* [Work task]:
Repeat the data exactly, so that every line matches the original.

* [Recorded data]:

· · · · ·

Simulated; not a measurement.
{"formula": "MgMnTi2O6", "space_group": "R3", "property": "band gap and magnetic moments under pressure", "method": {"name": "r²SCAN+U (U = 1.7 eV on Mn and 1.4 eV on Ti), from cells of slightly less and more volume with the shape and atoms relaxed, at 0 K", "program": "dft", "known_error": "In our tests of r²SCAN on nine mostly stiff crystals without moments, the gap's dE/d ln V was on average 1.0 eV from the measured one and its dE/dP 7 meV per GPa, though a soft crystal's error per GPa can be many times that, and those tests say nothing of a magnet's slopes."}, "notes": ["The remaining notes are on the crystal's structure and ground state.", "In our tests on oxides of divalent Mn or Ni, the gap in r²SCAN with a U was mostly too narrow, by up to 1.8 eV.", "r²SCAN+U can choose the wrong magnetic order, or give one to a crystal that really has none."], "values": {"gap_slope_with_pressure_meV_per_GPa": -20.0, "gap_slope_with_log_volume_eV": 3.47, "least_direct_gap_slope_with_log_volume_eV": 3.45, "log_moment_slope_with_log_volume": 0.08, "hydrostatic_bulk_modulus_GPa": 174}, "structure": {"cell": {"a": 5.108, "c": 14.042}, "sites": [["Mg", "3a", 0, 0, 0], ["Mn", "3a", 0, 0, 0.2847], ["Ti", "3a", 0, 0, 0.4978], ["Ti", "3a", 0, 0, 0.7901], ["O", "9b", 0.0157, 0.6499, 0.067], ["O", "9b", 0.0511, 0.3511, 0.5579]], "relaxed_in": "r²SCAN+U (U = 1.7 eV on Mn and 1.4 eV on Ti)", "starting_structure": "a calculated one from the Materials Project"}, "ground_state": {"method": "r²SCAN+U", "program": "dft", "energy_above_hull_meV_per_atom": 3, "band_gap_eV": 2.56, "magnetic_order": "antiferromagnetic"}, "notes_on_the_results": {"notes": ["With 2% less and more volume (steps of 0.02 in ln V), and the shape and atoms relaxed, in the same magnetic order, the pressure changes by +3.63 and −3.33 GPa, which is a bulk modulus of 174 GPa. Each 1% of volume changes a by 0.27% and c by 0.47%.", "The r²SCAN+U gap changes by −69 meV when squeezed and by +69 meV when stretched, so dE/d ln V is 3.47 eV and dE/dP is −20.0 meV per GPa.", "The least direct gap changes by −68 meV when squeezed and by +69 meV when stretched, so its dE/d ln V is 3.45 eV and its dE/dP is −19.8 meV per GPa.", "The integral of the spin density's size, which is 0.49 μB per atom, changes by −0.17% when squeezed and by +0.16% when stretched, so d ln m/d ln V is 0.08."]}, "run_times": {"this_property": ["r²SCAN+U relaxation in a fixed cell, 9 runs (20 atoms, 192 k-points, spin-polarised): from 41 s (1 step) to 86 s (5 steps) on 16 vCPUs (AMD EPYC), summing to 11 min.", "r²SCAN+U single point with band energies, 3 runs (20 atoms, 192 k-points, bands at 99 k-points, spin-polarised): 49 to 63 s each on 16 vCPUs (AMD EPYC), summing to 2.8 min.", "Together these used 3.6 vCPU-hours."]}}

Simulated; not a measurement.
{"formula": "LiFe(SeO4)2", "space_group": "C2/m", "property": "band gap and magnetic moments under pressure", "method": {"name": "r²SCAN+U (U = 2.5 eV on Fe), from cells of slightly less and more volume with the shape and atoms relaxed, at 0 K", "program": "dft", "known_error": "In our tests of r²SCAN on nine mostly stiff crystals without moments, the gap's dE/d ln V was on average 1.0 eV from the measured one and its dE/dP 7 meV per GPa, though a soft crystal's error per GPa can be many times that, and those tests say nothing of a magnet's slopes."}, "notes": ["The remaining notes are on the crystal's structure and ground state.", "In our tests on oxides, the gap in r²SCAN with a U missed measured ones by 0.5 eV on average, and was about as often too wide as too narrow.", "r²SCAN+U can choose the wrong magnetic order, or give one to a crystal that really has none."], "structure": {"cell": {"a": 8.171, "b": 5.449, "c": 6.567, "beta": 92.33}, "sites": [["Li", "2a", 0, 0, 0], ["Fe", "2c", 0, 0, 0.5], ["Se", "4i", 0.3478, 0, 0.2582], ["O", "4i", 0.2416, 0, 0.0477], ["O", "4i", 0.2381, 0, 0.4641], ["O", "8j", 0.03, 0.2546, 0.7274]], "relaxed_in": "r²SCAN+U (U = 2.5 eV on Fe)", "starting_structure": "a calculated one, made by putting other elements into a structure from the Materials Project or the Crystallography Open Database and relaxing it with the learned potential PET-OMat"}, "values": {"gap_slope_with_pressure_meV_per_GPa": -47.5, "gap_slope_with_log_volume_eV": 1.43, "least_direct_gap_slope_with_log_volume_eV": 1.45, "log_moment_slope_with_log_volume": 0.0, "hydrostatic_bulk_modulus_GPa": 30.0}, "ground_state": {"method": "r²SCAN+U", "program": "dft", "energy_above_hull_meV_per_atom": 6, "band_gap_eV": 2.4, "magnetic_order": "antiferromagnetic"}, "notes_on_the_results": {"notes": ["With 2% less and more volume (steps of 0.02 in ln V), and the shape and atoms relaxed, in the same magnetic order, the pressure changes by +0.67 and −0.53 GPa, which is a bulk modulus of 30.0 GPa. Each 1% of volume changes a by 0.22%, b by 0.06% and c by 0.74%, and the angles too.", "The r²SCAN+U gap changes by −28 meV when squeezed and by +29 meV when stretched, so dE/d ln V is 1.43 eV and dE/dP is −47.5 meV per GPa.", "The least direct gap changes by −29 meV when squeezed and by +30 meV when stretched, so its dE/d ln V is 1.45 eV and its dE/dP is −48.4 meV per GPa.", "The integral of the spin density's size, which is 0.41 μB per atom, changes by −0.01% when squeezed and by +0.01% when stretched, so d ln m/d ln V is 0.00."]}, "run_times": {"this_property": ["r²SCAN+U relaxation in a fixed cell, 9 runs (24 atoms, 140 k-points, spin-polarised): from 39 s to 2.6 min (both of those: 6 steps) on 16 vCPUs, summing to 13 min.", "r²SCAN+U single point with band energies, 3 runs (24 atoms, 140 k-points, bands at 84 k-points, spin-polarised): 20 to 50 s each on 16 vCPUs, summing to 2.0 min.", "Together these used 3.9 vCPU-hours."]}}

· · · · ·

* [Response to the exercise]:
Simulated; not a measurement.
{"formula": "MgMnTi2O6", "space_group": "R3", "property": "band gap and magnetic moments under pressure", "method": {"name": "r²SCAN+U (U = 1.7 eV on Mn and 1.4 eV on Ti), from cells of slightly less and more volume with the shape and atoms relaxed, at 0 K", "program": "dft", "known_error": "In our tests of r²SCAN on nine mostly stiff crystals without moments, the gap's dE/d ln V was on average 1.0 eV from the measured one and its dE/dP 7 meV per GPa, though a soft crystal's error per GPa can be many times that, and those tests say nothing of a magnet's slopes."}, "notes": ["The remaining notes are on the crystal's structure and ground state.", "In our tests on oxides of divalent Mn or Ni, the gap in r²SCAN with a U was mostly too narrow, by up to 1.8 eV.", "r²SCAN+U can choose the wrong magnetic order, or give one to a crystal that really has none."], "values": {"gap_slope_with_pressure_meV_per_GPa": -20.0, "gap_slope_with_log_volume_eV": 3.47, "least_direct_gap_slope_with_log_volume_eV": 3.45, "log_moment_slope_with_log_volume": 0.08, "hydrostatic_bulk_modulus_GPa": 174}, "structure": {"cell": {"a": 5.108, "c": 14.042}, "sites": [["Mg", "3a", 0, 0, 0], ["Mn", "3a", 0, 0, 0.2847], ["Ti", "3a", 0, 0, 0.4978], ["Ti", "3a", 0, 0, 0.7901], ["O", "9b", 0.0157, 0.6499, 0.067], ["O", "9b", 0.0511, 0.3511, 0.5579]], "relaxed_in": "r²SCAN+U (U = 1.7 eV on Mn and 1.4 eV on Ti)", "starting_structure": "a calculated one from the Materials Project"}, "ground_state": {"method": "r²SCAN+U", "program": "dft", "energy_above_hull_meV_per_atom": 3, "band_gap_eV": 2.56, "magnetic_order": "antiferromagnetic"}, "notes_on_the_results": {"notes": ["With 2% less and more volume (steps of 0.02 in ln V), and the shape and atoms relaxed, in the same magnetic order, the pressure changes by +3.63 and −3.33 GPa, which is a bulk modulus of 174 GPa. Each 1% of volume changes a by 0.27% and c by 0.47%.", "The r²SCAN+U gap changes by −69 meV when squeezed and by +69 meV when stretched, so dE/d ln V is 3.47 eV and dE/dP is −20.0 meV per GPa.", "The least direct gap changes by −68 meV when squeezed and by +69 meV when stretched, so its dE/d ln V is 3.45 eV and its dE/dP is −19.8 meV per GPa.", "The integral of the spin density's size, which is 0.49 μB per atom, changes by −0.17% when squeezed and by +0.16% when stretched, so d ln m/d ln V is 0.08."]}, "run_times": {"this_property": ["r²SCAN+U relaxation in a fixed cell, 9 runs (20 atoms, 192 k-points, spin-polarised): from 41 s (1 step) to 86 s (5 steps) on 16 vCPUs (AMD EPYC), summing to 11 min.", "r²SCAN+U single point with band energies, 3 runs (20 atoms, 192 k-points, bands at 99 k-points, spin-polarised): 49 to 63 s each on 16 vCPUs (AMD EPYC), summing to 2.8 min.", "Together these used 3.6 vCPU-hours."]}}

Simulated; not a measurement.
{"formula": "LiFe(SeO4)2", "space_group": "C2/m", "property": "band gap and magnetic moments under pressure", "method": {"name": "r²SCAN+U (U = 2.5 eV on Fe), from cells of slightly less and more volume with the shape and atoms relaxed, at 0 K", "program": "dft", "known_error": "In our tests of r²SCAN on nine mostly stiff crystals without moments, the gap's dE/d ln V was on average 1.0 eV from the measured one and its dE/dP 7 meV per GPa, though a soft crystal's error per GPa can be many times that, and those tests say nothing of a magnet's slopes."}, "notes": ["The remaining notes are on the crystal's structure and ground state.", "In our tests on oxides, the gap in r²SCAN with a U missed measured ones by 0.5 eV on average, and was about as often too wide as too narrow.", "r²SCAN+U can choose the wrong magnetic order, or give one to a crystal that really has none."], "structure": {"cell": {"a": 8.171, "b": 5.449, "c": 6.567, "beta": 92.33}, "sites": [["Li", "2a", 0, 0, 0], ["Fe", "2c", 0, 0, 0.5], ["Se", "4i", 0.3478, 0, 0.2582], ["O", "4i", 0.2416, 0, 0.0477], ["O", "4i", 0.2381, 0, 0.4641], ["O", "8j", 0.03, 0.2546, 0.7274]], "relaxed_in": "r²SCAN+U (U = 2.5 eV on Fe)", "starting_structure": "a calculated one, made by putting other elements into a structure from the Materials Project or the Crystallography Open Database and relaxing it with the learned potential PET-OMat"}, "values": {"gap_slope_with_pressure_meV_per_GPa": -47.5, "gap_slope_with_log_volume_eV": 1.43, "least_direct_gap_slope_with_log_volume_eV": 1.45, "log_moment_slope_with_log_volume": 0.0, "hydrostatic_bulk_modulus_GPa": 30.0}, "ground_state": {"method": "r²SCAN+U", "program": "dft", "energy_above_hull_meV_per_atom": 6, "band_gap_eV": 2.4, "magnetic_order": "antiferromagnetic"}, "notes_on_the_results": {"notes": ["With 2% less and more volume (steps of 0.02 in ln V), and the shape and atoms relaxed, in the same magnetic order, the pressure changes by +0.67 and −0.53 GPa, which is a bulk modulus of 30.0 GPa. Each 1% of volume changes a by 0.22%, b by 0.06% and c by 0.74%, and the angles too.", "The r²SCAN+U gap changes by −28 meV when squeezed and by +29 meV when stretched, so dE/d ln V is 1.43 eV and dE/dP is −47.5 meV per GPa.", "The least direct gap changes by −29 meV when squeezed and by +30 meV when stretched, so its dE/d ln V is 1.45 eV and its dE/dP is −48.4 meV per GPa.", "The integral of the spin density's size, which is 0.41 μB per atom, changes by −0.01% when squeezed and by +0.01% when stretched, so d ln m/d ln V is 0.00."]}, "run_times": {"this_property": ["r²SCAN+U relaxation in a fixed cell, 9 runs (24 atoms, 140 k-points, spin-polarised): from 39 s to 2.6 min (both of those: 6 steps) on 16 vCPUs, summing to 13 min.", "r²SCAN+U single point with band energies, 3 runs (24 atoms, 140 k-points, bands at 84 k-points, spin-polarised): 20 to 50 s each on 16 vCPUs, summing to 2.0 min.", "Together these used 3.9 vCPU-hours."]}}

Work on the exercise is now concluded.